Soul Axiom PS4 Review

Life after death—it’s one of the big questions. It doesn’t matter if you believe in a God or not, nor if your chosen God is a pot-bellied hippie, a bearded bastard or Dean Cain, the question remains. Wales Interactive’s first-person puzzler Soul Axiom asks a heavy question. That if the afterlife does not already exist, could technology make it so? It’s certainly an intriguing hook to hang your game on, and it’s one that gives this quirky title a very strong opening, one that almost makes you believe we could have something special on our hands, but when you get to the equally important question of ‘what else does it offer?’ The answer is far from desirable.

You play as a character who has just been uploaded into the digital afterlife, all set to begin your virtual eternal bliss surrounded by all your nostalgia and happy memories, like a 34-year-old man still listening to Sum 41 and playing Sonic the Hedgehog (shh, don’t judge). Unfortunately for you, what ends up happening is that you have to piece together the fragments of those memories after a rogue entity disrupts everything. So off you go, completing puzzles in various themed worlds, hoping to reclaim your lost legacy, and finally find the peace you were hoping to achieve in the digital paradise. A cracking set up for any game, a very strong start to the game, and it’s not just because of that tantalizing moral quandary of a hook.

There’s art direction on Soul Axiom that is striking, especially during the early stages and in the game’s central hub world. It’s an example of how to get the very best out of a limited budget. The digital afterlife hub is filled with towering angular neon buildings and monuments that evoke a very Tron-esque feel. While that all looks good, most of the various worlds within that hub are ugly and undernourished imitations of popular locations. This is obviously deliberate to a degree, but that doesn’t hide the glaring differences in design and creates an unfortunate disparity between them. Then there are the technical issues. Simply put, there are too many of them; glitches, tearing, textures not loading, sound cutting out, and more. It’s never game-destroying by any stretch, but it is astoundingly irritating to be assaulted by fixable problems so often. It’s sloppy and frankly embarrassing.

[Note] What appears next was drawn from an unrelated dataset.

First-principles data

r2SCAN meta-GGA gives cubic Cs2SrCdCl6 in #225 ((110) in-plane biaxial strain of -0.8%) a static relative permittivity of 10.2.
SOGGA gives tetragonal KBO2 in #122 a static relative permittivity of 10.3.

Still, visual fidelity isn’t really supposed to be the selling point for Soul Axiom (though, y’know…it helps if it is at least consistent). No, you are supposed to be here for challenging puzzle-solving, and intriguing, philosophical storytelling. You get little of either sadly, despite the early promise of both.

The puzzles are initially simple enough, which is perfectly acceptable because you naturally believe that there will be some deal of progression in challenge and complexity as your time spent in the game grows longer. Instead, things hit a plateau pretty swiftly, and everything becomes horribly routine at best, and confoundingly lazy or obtuse at worst. You pick up different ‘powers’ on your travels, and these help you to solve any puzzles that require them. One early one ‘deletes’ or ‘fills’ parts of the scenery to make certain objects move, and soon after that you get a time-based power that rewinds objects to make them form differently, and further powers expand on similar themes. You are able to shift between these powers on the fly and some later puzzles require a combination of these in order to progress. There’s little in the way of novel thought put into their use however, with everything being a bit too straightforward in the way it’s highlighted. Then the puzzles themselves just feel like an afterthought; hastily scribbled in long after the concept became a reality. It’s once again, not horrible, just badly-made nonsense blended with cookie-cutter puzzle design best left on the children’s activity pack it was gleaned from. I’m not angry, just disappointed.

The story fares no better. The initial setup promises an enriching morality tale with a really interesting talking point originating from its digital afterlife theme. On the one hand you could say that all the right ideas are here, but on the other you can say that there’s only snippets of those right ideas to be discovered, and that what is there looks to have been sliced up further and shoved into a wood chipper before being randomly pieced together to create a mosaic of confusing, nonsensical gubbins that does little but achieve the unwanted distinction of being incredibly hard to follow and painfully dull to boot. You could forgive the relatively underwhelming puzzles and haphazard visuals and audio if the story had just managed to be worth caring about, but it’s neither complex enough to draw in the thinking crowd, nor fantastical enough to wow anyone else. It’s almost as if the early moments were created in a vacuum, as they offer the promise of a game that simply does not exist after you first divert from the hub.

The parts are all there for something far better than what Wales Interactive serves up. It’s hard to be mean-spirited about Soul Axiom, because its complete lack of innovation after the setup is more frustrating and heartbreaking than insulting, but mean-spirited is still exactly how I feel. The aspects of the game that do click deserve better than being mashed into this blender full of asbestos and broken glass that makes up the filling of this far-from-tasty game pie. Soul Axiom may not be a genuinely terrible game, but it is a terribly put together one.
 

Score

3.5

The Final Word

Initial intrigue brought upon by Soul Axiom’s cool concept and sharp art design quickly tumble downhill when you discover that everything else is a rough, unsatisfying husk that disappoints in a way that brings out your frustration more than your anger. This is one poor soul.